I like to talk and read, so I like languages. One afternoon – yes, one afternoon – he taught me the artificial international language Esperanto. This is one of the giant intellectual achievements of mankind, designed expressly to be easily learned (with only 16 grammar rules and ZERO exceptions!). But it has never flourished, least of all in the still doggedly monolingual U.S.
Mr. Allen, a passionately committed internationalist, proudly wore the little Green Star pin that identified him as an Esperantist. He believed in the cross-pollination of cultures; he championed those things that define our common humanity. His brothers were ethno-linguists, recording and preserving endangered Native American tribal dialects. His daughter learned Hindi and Persian and married an Iranian professor named Dr. Shiko. His son Bob specialized in Scandinavian languages. Once he and I went to the beach with a six pack of Tuborg on ice. Bob succinctly explained his fascination with that part of the world.
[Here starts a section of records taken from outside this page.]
# A search for the first reaction for F2-1: Na13Li5Cu4Ag2Cl24

Its self-consistent runs, the preliminary ones and those for corrections included. Energies and band edges depend on the cutoff and k-points, and different programs and functionals share no zero
| Program | Functional | Cutoff (eV) | Cell | Å³/atom | k-points | Energy (eV) | Pressure (GPa) | Largest force (eV/Å) |
| --- | --- | --- | --- | --- | --- | --- | --- | --- |
| VASP | r2scan+rvv10 (spin) | 500 | Ag1Cl1 | 21.444 | 10 | −25.80402 |  | 0.0000 |
| VASP | r2scan+rvv10 | 600 | Ag1Cl1 | 20.829 | 8 | −25.82017 | 0.029 | 0.0000 |
| VASP | r2scan+rvv10 | 600 | Ag1Cl1 | 20.829 | 29 | −25.83056 | 0.046 | 0.0000 |
| VASP | r2scan+rvv10 (spin) | 500 | Cl4Cu3 | 20.841 | 8 | −59.62369 |  | 0.0148 |
| VASP | r2scan+rvv10 | 600 | Cl4Cu3 | 20.210 | 12 | −59.58396 | −0.015 | 0.0041 |
| VASP | r2scan+rvv10 (spin) | 500 | Cl4Cu3 | 20.210 | 18 | −59.60930 |  | 0.0197 |
| VASP | r2scan+rvv10 | 500 | Cl4Cu3 | 20.210 | 18 | −59.59861 |  | 0.0186 |
| VASP | r2scan+rvv10 (spin) | 500 | Cl4Cu3 | 20.210 | 18 | −59.60930 |  | 0.0210 |
| VASP | r2scan+rvv10 (spin) | 500 | Cl4Cu3 | 20.210 | 21 | −59.60930 |  | 0.0203 |
| VASP | r2scan+rvv10 (spin) | 600 | Cl4Cu3 | 20.210 | 48 | −59.61347 | 0.206 | 0.0221 |
| VASP | r2scan+rvv10 (spin) | 500 | Li1Cl1 | 16.998 | 10 | −14.03082 |  | 0.0000 |
| VASP | r2scan+rvv10 | 600 | Li1Cl1 | 16.451 | 10 | −14.03993 | −0.006 | 0.0000 |
| VASP | r2scan+rvv10 | 600 | Li1Cl1 | 16.451 | 35 | −14.04104 | 0.012 | 0.0000 |
| VASP | r2scan+rvv10 (spin) | 500 | Na1Cl1 | 21.943 | 10 | −13.30872 |  | 0.0000 |
| VASP | r2scan+rvv10 | 600 | Na1Cl1 | 21.407 | 8 | −13.31157 | 0.001 | 0.0000 |
| VASP | r2scan+rvv10 | 600 | Na1Cl1 | 21.407 | 22 | −13.31332 | 0.087 | 0.0000 |
| VASP | r2scan+rvv10 (spin) | 500 | Ca10F5 | 28.522 | 6 | −161.09037 |  | 0.1513 |
| VASP | r2scan+rvv10 (spin) | 600 | Ca10F5 | 28.141 | 13 | −161.16098 | 0.001 | 0.0217 |
| VASP | r2scan+rvv10 | 500 | Ca10F5 | 28.141 | 21 | −160.84769 |  | 0.0893 |
| VASP | r2scan+rvv10 (spin) | 500 | Ca10F5 | 28.141 | 21 | −160.88965 |  | 0.1004 |
| VASP | r2scan+rvv10 (spin) | 600 | Ca10F5 | 28.141 | 36 | −161.15310 | −0.012 | 0.0389 |
| VASP | r2scan+rvv10 (spin) | 500 | Ca2F6 | 11.819 | 18 | −65.28829 |  | 0.0969 |
| VASP | r2scan+rvv10 (spin) | 600 | Ca2F6 | 11.754 | 32 | −65.27925 | −0.020 | 0.0066 |
| VASP | r2scan+rvv10 | 500 | Ca2F6 | 11.754 | 48 | −65.31796 |  | 0.0133 |
| VASP | r2scan+rvv10 (spin) | 500 | Ca2F6 | 11.754 | 48 | −65.28390 |  | 0.0110 |
| VASP | r2scan+rvv10 (spin) | 500 | Ca2F6 | 11.754 | 48 | −65.28541 |  | 0.0081 |
| VASP | r2scan+rvv10 (spin) | 500 | Ca2F6 | 11.754 | 48 | −65.31796 |  | 0.0141 |
| VASP | r2scan+rvv10 (spin) | 500 | Ca4F12 | 11.754 | 42 | −130.63603 |  | 0.0121 |
| VASP | r2scan+rvv10 (spin) | 500 | Ca2F6 | 11.754 | 53 | −65.28646 |  | 0.0108 |
| VASP | r2scan+rvv10 (spin) | 500 | Ca4F12 | 11.754 | 28 | −130.64431 |  | 0.0169 |
| VASP | r2scan+rvv10 | 600 | Ca2F6 | 11.754 | 138 | −65.28955 | −0.586 | 0.0094 |
| VASP | r2scan+rvv10 (spin) | 500 | Ca1F2 | 13.533 | 10 | −30.16720 |  | 0.0000 |
| VASP | r2scan+rvv10 | 600 | Ca1F2 | 13.219 | 8 | −30.17696 | 0.033 | 0.0000 |
| VASP | r2scan+rvv10 | 600 | Ca1F2 | 13.219 | 29 | −30.17707 | 0.015 | 0.0000 |
| VASP | r2scan+rvv10 (spin) | 500 | Ca4F8 | 12.305 | 12 | −120.42224 |  | 0.0464 |
| VASP | r2scan+rvv10 | 600 | Ca4F8 | 12.062 | 10 | −120.42164 | −0.067 | 0.0078 |
| VASP | r2scan+rvv10 | 600 | Ca4F8 | 12.062 | 36 | −120.42181 | −0.010 | 0.0057 |
| VASP | r2scan+rvv10 (spin) | 500 | Ca2F4 | 15.940 | 12 | −59.77253 |  | 0.0643 |
| VASP | r2scan+rvv10 | 600 | Ca2F4 | 15.615 | 9 | −59.76114 | 0.025 | 0.0021 |
| VASP | r2scan+rvv10 | 600 | Ca2F4 | 15.615 | 33 | −59.76117 | −0.000 | 0.0021 |
| VASP | r2scan+rvv10 (spin) | 500 | Li1F1 | 8.176 | 20 | −13.27824 |  | 0.0000 |
| VASP | r2scan+rvv10 | 600 | Li1F1 | 7.865 | 16 | −13.28396 | 0.098 | 0.0000 |
| VASP | r2scan+rvv10 | 600 | Li1F1 | 7.865 | 56 | −13.28395 | −0.220 | 0.0000 |
| VASP | r2scan+rvv10 (spin) | 500 | Ca2Cl2F2 | 17.143 | 12 | −61.98026 |  | 0.0493 |
| VASP | r2scan+rvv10 | 600 | Ca2Cl2F2 | 16.793 | 9 | −61.99721 | 0.040 | 0.0130 |
| VASP | r2scan+rvv10 | 600 | Ca2Cl2F2 | 16.793 | 30 | −61.99753 | 0.082 | 0.0132 |
| VASP | r2scan+rvv10 (spin) | 500 | Na3Ag1Cl4 | 21.967 | 8 | −65.69444 |  | 0.0060 |
| VASP | r2scan+rvv10 | 600 | Na3Ag1Cl4 | 21.201 | 5 | −65.72911 | 0.034 | 0.0009 |
| VASP | r2scan+rvv10 | 600 | Na3Ag1Cl4 | 21.201 | 20 | −65.74154 | 0.103 | 0.0002 |
| VASP | r2scan+rvv10 (spin) | 500 | Cu4Li2Cl8 | 18.862 | 10 | −112.12367 |  | 0.1153 |
| VASP | r2scan+rvv10 (spin) | 600 | Cu4Li2Cl8 | 18.596 | 10 | −112.15432 | 0.018 | 0.0050 |
| VASP | r2scan+rvv10 (spin) | 600 | Cu4Li2Cl8 | 18.596 | 34 | −112.15460 | 0.037 | 0.0049 |
| VASP | r2scan+rvv10 | 500 | Cu4Li2Cl8 | 18.596 | 14 | −111.89604 |  | 0.1055 |
| VASP | r2scan+rvv10 (spin) | 500 | Cu4Li2Cl8 | 18.596 | 14 | −112.14172 |  | 0.0051 |
| VASP | r2scan+rvv10 (spin) | 500 | Cu4Li2Cl8 | 18.596 | 14 | −112.14172 |  | 0.0041 |
| VASP | r2scan+rvv10 (spin) | 500 | Cu4Li2Cl8 | 18.596 | 14 | −112.12826 |  | 0.0262 |
| VASP | r2scan+rvv10 (spin) | 500 | Cu8Li4Cl16 | 18.596 | 11 | −224.27353 |  | 0.0242 |
| VASP | r2scan+rvv10 (spin) | 500 | Cu4Li2Cl8 | 18.596 | 17 | −112.14204 |  | 0.0056 |
| VASP | r2scan+rvv10 (spin) | 600 | Cu4Li2Cl8 | 18.596 | 24 | −112.15414 | 0.043 | 0.0048 |
| VASP | r2scan+rvv10 (spin) | 500 | Na5Cl6Li1 | 21.153 | 10 | −80.46149 |  | 0.0303 |
| VASP | r2scan+rvv10 | 600 | Na5Cl6Li1 | 20.565 | 8 | −80.49197 | 0.021 | 0.0051 |
| VASP | r2scan+rvv10 | 600 | Na5Cl6Li1 | 20.565 | 33 | −80.49394 | 0.132 | 0.0044 |
| VASP | r2scan+rvv10 (spin) | 500 | Na4Ag1Cl5 | 21.953 | 9 | −78.99298 |  | 0.0196 |
| VASP | r2scan+rvv10 | 600 | Na4Ag1Cl5 | 21.235 | 6 | −79.04038 | 0.027 | 0.0055 |
| VASP | r2scan+rvv10 | 600 | Na4Ag1Cl5 | 21.235 | 24 | −79.04190 | 0.128 | 0.0052 |
VASP's OSZICAR for Li4HN, on the final 5×5×5 k-mesh:
       N       E                     dE             d eps       ncg     rms          rms(c)
DAV:   1    -0.629382617447E+02   -0.62938E+02   -0.13843E+00  1672   0.862E+00    0.313E+00
DAV:   2    -0.629217108511E+02    0.16551E-01   -0.68696E-02  2288   0.192E+00    0.130E+00
DAV:   3    -0.629192754285E+02    0.24354E-02   -0.46343E-03  2052   0.696E-01    0.632E-01
DAV:   4    -0.629182961766E+02    0.97925E-03   -0.15286E-03  1824   0.309E-01    0.487E-02
DAV:   5    -0.629182589381E+02    0.37239E-04   -0.74176E-05  2140   0.654E-02    0.183E-02
DAV:   6    -0.629181889344E+02    0.70004E-04   -0.17292E-05  1584   0.375E-02    0.849E-03
DAV:   7    -0.629182019793E+02   -0.13045E-04   -0.34078E-06  1408   0.153E-02    0.288E-03
DAV:   8    -0.629182022870E+02   -0.30771E-06   -0.59359E-07  1008   0.783E-03
   1 F= -.62918202E+02 E0= -.62918202E+02  d E =-.305648E-35

H3N, as DFT relaxed it:
P213; a 4.877, b 4.877, c 4.877, α 90.0, β 90.0, γ 90.0
H 12b 0.023 0.361 0.364
N 4a 0.035 0.035 0.035
H has 1 N at 1.02 Å.

The relaxation of H3N on the coarser k-mesh, printed by the script:
step  energy/eV  volume/Å³  force/(eV/Å)  pressure/GPa  cycles
   1  -82.39492    152.727         0.119        -0.969       7
   2   -82.4187    149.693        0.1262        -0.899       8
   3  -82.48217    141.375        0.1384        -0.624       9
   4  -82.53473    133.372        0.1438        -0.317       9
   5  -82.57431    125.676        0.0966        -0.192       9
   6   -82.5971    118.282        0.0698         -0.61       8
   7  -82.59759    115.034        0.0303        -0.034       8
   8  -82.60022    115.558        0.0742        -0.624       8
   9  -82.60195     116.17        0.0246         -0.33       9
  10  -82.60064    115.989        0.0103        -0.306       8

VASP's OSZICAR for H3N, on the final 5×5×5 k-mesh:
       N       E                     dE             d eps       ncg     rms          rms(c)
DAV:   1    -0.825997267001E+02   -0.82600E+02   -0.73508E-01  1056   0.744E+00    0.615E-01
DAV:   2    -0.826007771976E+02   -0.10505E-02   -0.20392E-02  1440   0.762E-01    0.344E-01
DAV:   3    -0.826011204553E+02   -0.34326E-03   -0.79617E-04  1392   0.165E-01    0.126E-01
DAV:   4    -0.826012037695E+02   -0.83314E-04   -0.10253E-04  1408   0.591E-02    0.964E-03
DAV:   5    -0.826012104363E+02   -0.66668E-05   -0.69838E-06  1520   0.140E-02    0.448E-03
DAV:   6    -0.826012115060E+02   -0.10696E-05   -0.10855E-06  1232   0.608E-03
   1 F= -.82601212E+02 E0= -.82601212E+02  d E =-.201319E-34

“Dean, have you ever seen those Viking babes? Jeeeeez!” Apparently dinner dates in those Northern climes usually included breakfast. There is always a human side to scholarship, friends.
One evening in 1964, Mr. Allen, born in Canada and raised in Illinois, reminisced about his childhood in the days of horses and buggies and unpaved roads. He recalled the first automobiles. In 1922 he had crossed the English Channel in a noisy biplane.
He grew uncharacteristically melancholy. “I so wish I could live to see men on the moon! I certainly won’t make it, but you probably will,” he said. I can never forget the sorrowful look on his face.
Fast forward five years. July 20, 1969. About 3 hours before the landing I called him up and said, “Well, Mr. Allen, assuming you live another three hours, you’ll have lived to see men on the moon.” He asked me to come over (he lived 4 blocks away) to watch the landing with him and his wife. I recall seeing Armstrong descend onto the lunar surface. My old mentor’s eyes flowed with tears of joy.

“I’m so proud of us,” he murmured.
So proud of us. Us.
Make no mistake, by “us”, O.W. Allen clearly didn’t mean “The U.S.A.” I knew that he meant humanity.
In his own lifetime, he had seen Homo sapiens progress from horse power to horsepower to space travel. I like to think that he died a happier man for having seen the fulfillment of that cycle. I revere my teachers. I miss Mr. Allen. I miss his brilliance and his dedication to teaching, and I suspect that at this very moment he is busily analyzing angelic languages. He can tutor me when my time comes.